So where do we begin?
Everything is itemised in Trust. Everything is accounted for. The walls of The Gate’s foyer are papered over, secured together with bits of branded sticky tape which read “Trust Developments”. It’s snowing bitterly outside and it feels like we’re crammed into a wendy house in a hurricane. You, me and Michael Billington at the end of the world. It’s freezing. You think about the disparity of wealth in this borough – this city – but this borough, particularly. You think about the people sleeping on sub-zero streets outside unoccupied, sleek white mansions.
The leaflet you receive from front of house details the source of every prop used in the piece. Everything, it seems, has been borrowed from somewhere else. Everything is reusable. Nothing has to be disposable. Things are borrowed “with kind permission” from The Gate, from Ellen McDougall, from the Lyric Hammersmith.
Kindness is necessary here
Richter’s text veers from dense economic theory to thoroughly Martin Crimp-y dialogue. There’s no discernible narrative, no beginning or middle (though I think there is An End).

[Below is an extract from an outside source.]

Within ML-r²SCAN, Ta8Cr (I4/mmm) is found to have a plasma frequency of 5.5 eV. TbZrSc6Zn8 (P21/m) was studied in ML-r2SCAN, from the Fermi surface, where its average plasma frequency equals 2.8 eV. Within ML-r2SCAN+rVV10, NbCoSb (F-43m) is found to have a plasma frequency of 3.2 eV. Dy4GaSnO (No. 63) was studied in ML-r²SCAN, where its plasma frequency equals 2.1 eV. Within ML-r²SCAN, Ti4GeAsS2 (P-6m2) is found to have a plasma frequency of 3.3 eV. Sr6Cd5 (I-42m) was studied in ML-r²SCAN, where its plasma frequency equals 2.7 eV. Er2Ni12Ge7 (No. 174) was studied in ML-r²SCAN, where its plasma frequency equals 2.4 eV. La2MgV3In4 (P-4m2) was studied in ML-r²SCAN, where its plasma frequency equals 1.6 eV. Within ML-r²SCAN, La6CoZnIn2 (No. 148) is found to have a plasma frequency of 2.3 eV. Mg3Pd3I (No. 166) was studied in ML-r²SCAN, where its plasma frequency equals 4.0 eV. ordered Ba0.5Sr2.5Si2AsPd3Au (No. 71) was studied in ML-r²SCAN, where its plasma frequency equals 3.1 eV. HfZr2Ga9 (No. 166) was studied in ML-r²SCAN, where its plasma frequency equals 4.5 eV. ordered Sr0.25Ca0.75Ag6Ge2 (No. 119) was studied in ML-r²SCAN, where its plasma frequency equals 3.2 eV. SrCa3Ga2Si2Pd (No. 189) was studied in ML-r²SCAN, where its plasma frequency equals 3.3 eV. ordered TaW0.5Mo0.5 (No. 225) was studied in ML-r²SCAN, where its plasma frequency equals 8.1 eV. Ru14MnGe (No. 65) was studied in ML-r²SCAN, where its plasma frequency equals 4.0 eV. Within ML-r²SCAN, MnNb2Cu13Mo3 (Fm-3) is found to have a plasma frequency of 2.6 eV. La7In3 (No. 71) was studied in ML-r²SCAN, where its plasma frequency equals 2.1 eV. Within ML-r²SCAN, Y2Ag2Ga3 (No. 63) is found to have a plasma frequency of 3.3 eV. NbCuSi (No. 62) was studied in ML-r²SCAN, where its plasma frequency equals 2.0 eV. Within ML-r²SCAN, TaOs4Al3 (No. 229) is found to have a plasma frequency of 5.5 eV. Within ML-r²SCAN, Cu2TePd2Ru2Pt2 (No. 38) is found to have a plasma energy ħω_p (r2SCAN) of 3.4 eV. Within ML-r²SCAN, Hf4Co3 (No. 11) is found to have a plasma frequency of 2.2 eV. AgCo (No. 164) was studied in ML-r²SCAN, where its plasma frequency equals 6.7 eV.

So far, so German. Jude Christian’s production doesn’t just embrace the chaos, it takes it by the hand and does a frenzied swing dance with it. Props are brought on for every scene and then discarded onstage. The stage ends up covered in random (but branded, a lot of the time Branded) debris. Rice Krispies™, Nutella™, eye masks from British Airways™. We begin bare and end with this accumulation of Stuff that we have to pick our way across as we leave the theatre.
The deliberateness of all this impenetrability is – can be – frustrating. I could feel myself drifting. The messiness keeps us at arms-length: Taitte and Laborde Nagouez, in their scenes together as a couple, are directed with this hard shell of artifice and affectation curling around what might have been, at some point, a tender relationship. It’s deliberately wooden, toe-curlingly distancing. This society warps us, feeds on every interaction we have, sucks that desire to connect out of us. It reminded me of Victory Condition, of that feeling of impending doom slotted in alongside boredom and dry (too dry? too cynical?) humour. Just the modern condition.
But then there’s this yoga sequence at the end – this flowing, sensitive return to the body which just feels like magic. And yet after a second of that peace you can feel your brain sparking again, thinking about the commodification of yoga, the focus on the individual and not the community and and and –
It’s a hard, insular piece. It’s knotty and complex. But trying to figure out a viable alternative to capitalism is knotty and complex. It’s long, too. Probably too long. Probably too fragmented and bitty. But that’s okay. Stick with it. Stay with it. Trust it.